In the lines below, count those containing the word "sheet" and give the number alone.

(Stored data)
● ● ● ● ●

Relaxed structures: YNb2Al4

One point defect at a time was put into YNb2Al4: Y-on-Al antisite; Nb-on-Al antisite; Al-on-Nb antisite. The perfect cell has 28 atoms. Its lattice was held, and the atoms relaxed.

A neutral Y-on-Al antisite in YNb2Al4 (I4/mmm), 28-atom cell, relaxed in r2SCAN:
{"group": "Imm2", "cell": {"a": 9.74, "b": 10.942, "c": 9.74}, "sites": [["Al", "2a", 0, 0, 0.6737], ["Al", "2b", 0, 0.5, 0.3117], ["Al", "2b", 0, 0.5, 0.6979], ["Al", "4c", 0.1942, 0.5, 0.5029], ["Al", "4c", 0.2059, 0, 0.5036], ["Al", "4d", 0, 0.2528, 0.8093], ["Al", "4d", 0, 0.2586, 0.1937], ["Al", "8e", 0.193, 0.2509, 0.0014], ["Nb", "8e", 0.2453, 0.371, 0.7499], ["Nb", "8e", 0.2477, 0.1232, 0.7529], ["Y", "2a", 0, 0, 0.2946], ["Y", "2a", 0, 0, 0.9737], ["Y", "2b", 0, 0.5, 0.0055], ["Y", "4d", 0, 0.2539, 0.5035]]}

A neutral Y-on-Al antisite in YNb2Al4 (I4/mmm), 28-atom cell, relaxed in PBEsol:
{"group": "Imm2", "cell": {"a": 9.695, "b": 10.836, "c": 9.695}, "sites": [["Al", "2a", 0, 0, 0.6748], ["Al", "2b", 0, 0.5, 0.3111], ["Al", "2b", 0, 0.5, 0.6986], ["Al", "4c", 0.194, 0.5, 0.5034], ["Al", "4c", 0.2056, 0, 0.5028], ["Al", "4d", 0, 0.2528, 0.8086], ["Al", "4d", 0, 0.2594, 0.1946], ["Al", "8e", 0.1933, 0.2507, 0.0016], ["Nb", "8e", 0.2458, 0.3708, 0.7502], ["Nb", "8e", 0.2476, 0.123, 0.753], ["Y", "2a", 0, 0, 0.2927], ["Y", "2a", 0, 0, 0.9735], ["Y", "2b", 0, 0.5, 0.0052], ["Y", "4d", 0, 0.2534, 0.5033]]}

A neutral Nb-on-Al antisite in YNb2Al4 (I4/mmm), 28-atom cell, relaxed in r2SCAN:
{"group": "Imm2", "cell": {"a": 9.74, "b": 10.942, "c": 9.74}, "sites": [["Al", "2a", 0, 0, 0.689], ["Al", "2b", 0, 0.5, 0.31], ["Al", "2b", 0, 0.5, 0.6962], ["Al", "4c", 0.1921, 0.5, 0.5011], ["Al", "4c", 0.1928, 0, 0.4998], ["Al", "4d", 0, 0.2508, 0.1955], ["Al", "4d", 0, 0.2526, 0.8069], ["Al", "8e", 0.1936, 0.2511, 0.0006], ["Nb", "2a", 0, 0, 0.29], ["Nb", "8e", 0.2475, 0.1261, 0.2518], ["Nb", "8e", 0.2484, 0.1231, 0.7514], ["Y", "2a", 0, 0, 0.9881], ["Y", "2b", 0, 0.5, 0.005], ["Y", "4d", 0, 0.2488, 0.4999]]}

A neutral Nb-on-Al antisite in YNb2Al4 (I4/mmm), 28-atom cell, relaxed in PBEsol:
{"group": "Imm2", "cell": {"a": 9.695, "b": 10.836, "c": 9.695}, "sites": [["Al", "2a", 0, 0, 0.6916], ["Al", "2b", 0, 0.5, 0.3091], ["Al", "2b", 0, 0.5, 0.6968], ["Al", "4c", 0.1919, 0.5, 0.5012], ["Al", "4c", 0.1924, 0, 0.4998], ["Al", "4d", 0, 0.2517, 0.196], ["Al", "4d", 0, 0.2527, 0.8062], ["Al", "8e", 0.1939, 0.251, 0.0005], ["Nb", "2a", 0, 0, 0.2888], ["Nb", "8e", 0.2469, 0.1261, 0.2518], ["Nb", "8e", 0.2484, 0.1231, 0.7512], ["Y", "2a", 0, 0, 0.9896], ["Y", "2b", 0, 0.5, 0.0045], ["Y", "4d", 0, 0.248, 0.4996]]}

A neutral Al-on-Nb antisite in YNb2Al4 (I4/mmm), 28-atom cell, relaxed in r2SCAN:
{"group": "I-42m", "cell": {"a": 9.74, "c": 10.942}, "sites": [["Al", "2b", 0, 0, 0.5], ["Al", "16j", 0.0557, 0.2488, 0.1269], ["Al", "16j", 0.0569, 0.2522, 0.6284], ["Nb", "2a", 0, 0, 0], ["Nb", "4c", 0, 0.5, 0], ["Nb", "4d", 0, 0.5, 0.25], ["Nb", "4e", 0, 0, 0.2536], ["Y", "8i", 0.2493, 0.2493, 0.8758]]}

A neutral Al-on-Nb antisite in YNb2Al4 (I4/mmm), 28-atom cell, relaxed in PBEsol:
{"group": "I-42m", "cell": {"a": 9.695, "c": 10.836}, "sites": [["Al", "2b", 0, 0, 0.5], ["Al", "16j", 0.055, 0.2488, 0.1265], ["Al", "16j", 0.0562, 0.252, 0.6281], ["Nb", "2a", 0, 0, 0], ["Nb", "4c", 0, 0.5, 0], ["Nb", "4d", 0, 0.5, 0.25], ["Nb", "4e", 0, 0, 0.2528], ["Y", "8i", 0.2491, 0.2491, 0.8755]]}

Relaxed structures: In3Ga5As8

In In3Ga5As8, one In atom in 6 (site 1 of 3) was replaced by Cd or Er. All runs used one cell of 32 atoms, in which the atoms and the lattice relaxed.

In3Ga5As8 (Pm), relaxed in HSE06:
{"group": "Pm", "cell": {"a": 7.173, "b": 4.125, "c": 13.701, "beta": 99.78}, "sites": [["As", "1a", 0.0649, 0, 0.1954], ["As", "1a", 0.329, 0, 0.9455], ["As", "1a", 0.5764, 0, 0.6915], ["As", "1a", 0.8216, 0, 0.4327], ["As", "1b", 0.046, 0.5, 0.6799], ["As", "1b", 0.2972, 0.5, 0.4325], ["As", "1b", 0.5652, 0.5, 0.1898], ["As", "1b", 0.799, 0.5, 0.9324], ["Ga", "1a", 0.7511, 0, 0.2502], ["Ga", "1b", 0.2501, 0.5, 0.2502], ["Ga", "1b", 0.5054, 0.5, 0.0043], ["Ga", "1b", 0.75, 0.5, 0.7493], ["Ga", "1b", 0.9952, 0.5, 0.4952], ["In", "1a", 0.2492, 0, 0.7507], ["In", "1a", 0.5005, 0, 0.4984], ["In", "1a", 0.9995, 0, 0.002]]}

Cd substituting for In (site 1 of 3) in In3Ga5As8 (Pm), 1 in 6, relaxed in r2SCAN:
32
Lattice="0 -8.1573 0 -7.1875 -4.0787 -0.0375 2.3251 -4.0787 -13.5103" pbc="T T T"
As -0.18 -12.236 -12.791
As -0.154 -8.157 -12.798
As -3.569 -14.258 -12.606
As -3.569 -10.214 -12.606
In -0.044 -12.236 -10.163
Ga -3.642 -10.188 -10.163
In -0.05 -8.157 -10.191
Ga -3.642 -6.127 -10.163
As -2.53 -12.236 -9.358
As -2.522 -8.157 -9.348
As 1.263 -10.191 -9.183
As 1.263 -6.124 -9.183
In -2.442 -8.157 -6.754
In -2.442 -4.079 -6.752
Ga -5.999 -10.197 -6.732
Ga -5.999 -6.118 -6.732
As -4.897 -12.236 -5.863
As -4.893 -8.157 -5.873
As -1.117 -10.193 -5.848
As -1.117 -6.122 -5.848
Ga -4.819 -12.236 -3.397
Ga -4.844 -8.157 -3.41
Ga -1.216 -6.098 -3.391
Ga -1.216 -2.059 -3.391
As -3.623 -10.192 -2.579
As -0.014 -8.157 -2.642
As -3.623 -6.123 -2.579
As -0.012 -4.079 -2.639
Ga -3.639 -10.222 -0.069
Ga -3.639 -6.093 -0.069
Cd -0.01 -4.079 -0.065
In -0.001 -8.157 -0.033

Cd substituting for In (site 1 of 3) in In3Ga5As8 (Pm), 1 in 6, relaxed in PBEsol:
32
Lattice="0 -8.1338 0 -7.1694 -4.0669 -0.035 2.3237 -4.0669 -13.4734" pbc="T T T"
As -0.171 -12.201 -12.756
As -0.137 -8.134 -12.765
As -3.561 -14.207 -12.576
As -3.561 -10.194 -12.576
In -0.049 -8.134 -10.165
In -0.042 -12.201 -10.138
Ga -3.631 -10.158 -10.138
Ga -3.631 -6.109 -10.138
As -2.52 -12.201 -9.332
As -2.512 -8.134 -9.323
As 1.262 -10.161 -9.16
As 1.262 -6.107 -9.16
Ga -5.982 -10.167 -6.714
In -2.436 -8.134 -6.737
Ga -5.982 -6.1 -6.714
In -2.435 -4.067 -6.734
As -4.878 -8.134 -5.854
As -4.882 -12.201 -5.844
As -1.113 -10.163 -5.83
As -1.113 -6.104 -5.83
Ga -4.829 -8.134 -3.395
Ga -1.214 -6.08 -3.376
Ga -4.804 -4.067 -3.382
Ga -1.214 -2.053 -3.376
As -3.611 -10.162 -2.567
As -0.013 -8.134 -2.633
As -3.611 -6.106 -2.567
As -0.01 -4.067 -2.622
Ga -3.63 -10.194 -0.065
Ga -3.63 -6.074 -0.065
Cd -0.01 -4.067 -0.064
In 0.004 -8.134 -0.03
Relaxed structures: TiSn2S4Se2

In a sheet of TiSn2S4Se2, every Sn atom was replaced by Zr, Mo or Hf. Each began in the structure of TiSn2S4Se2, and the atoms and the in-plane lattice relaxed within its symmetry.

A sheet of TiSn2S4Se2, relaxed in PBE (VASP):
9
Lattice="9.782 0.0027 0 -0.6909 3.6082 0 0 0 16.139" pbc="T T F"
Se 7.011 3.213 6.519
S 4.087 0.783 6.62
S 0.751 2.014 6.666
Ti 2.787 2.404 7.844
Sn 0.06 0.012 8.219
Sn 6.274 1.201 8.164
S 4.747 2.779 9.467
Se 2.273 0.435 9.596
S 8.373 1.603 9.647

A sheet of TiZr2S4Se2, relaxed in PBE (VASP):
9
Lattice="9.6162 -0.0143 0 -0.6855 3.5799 0 0 0 16.1544" pbc="T T F"
Se 6.892 3.175 6.402
S 3.984 0.763 6.711
S 0.796 2.008 6.698
Zr 0.044 0.008 8.116
Zr 6.13 1.174 8.055
Ti 2.765 2.385 8.067
S 8.205 1.571 9.526
S 4.747 2.765 9.473
Se 2.16 0.414 9.691

A sheet of TiMo2S4Se2, relaxed in PBE (VASP):
9
Lattice="8.8006 0.0173 0 -0.6161 3.2176 0 0 0 16.0978" pbc="T T F"
Se 6.28 2.87 6.178
S 3.781 0.724 6.585
S 0.574 1.778 6.709
Mo 5.896 1.129 7.988
Ti 2.624 2.17 8.044
Mo 7.887 3.178 8.093
S 4.513 2.532 9.477
Se 1.841 0.353 9.693
S 7.525 1.441 9.719

A sheet of TiHf2S4Se2, relaxed in PBE (VASP):
9
Lattice="9.5468 -0.0148 0 -0.6807 3.5552 0 0 0 16.1463" pbc="T T F"
Se 6.835 3.151 6.409
S 3.979 0.762 6.709
S 0.777 1.991 6.692
Hf 0.032 0.006 8.097
Hf 6.086 1.165 8.057
Ti 2.742 2.368 8.071
S 8.154 1.561 9.508
S 4.737 2.75 9.474
Se 2.123 0.406 9.686

A sheet of TiMo2S4Se2, held on the lattice of TiSn2S4Se2, relaxed in PBE (VASP):
9
Lattice="9.7805 0.0014 0 -0.6913 3.6102 0 0 0 16.139" pbc="T T F"
Se 6.966 3.205 6.351
S 0.503 1.968 6.792
S 4.249 0.813 7.025
Ti 2.552 2.36 7.932
Mo 6.729 1.288 8.094
Mo 8.725 3.542 8.13
S 5.218 2.87 9.262
Se 1.992 0.381 9.506
S 8.511 1.63 9.651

● ● ● ● ●

**Response to this task:**
6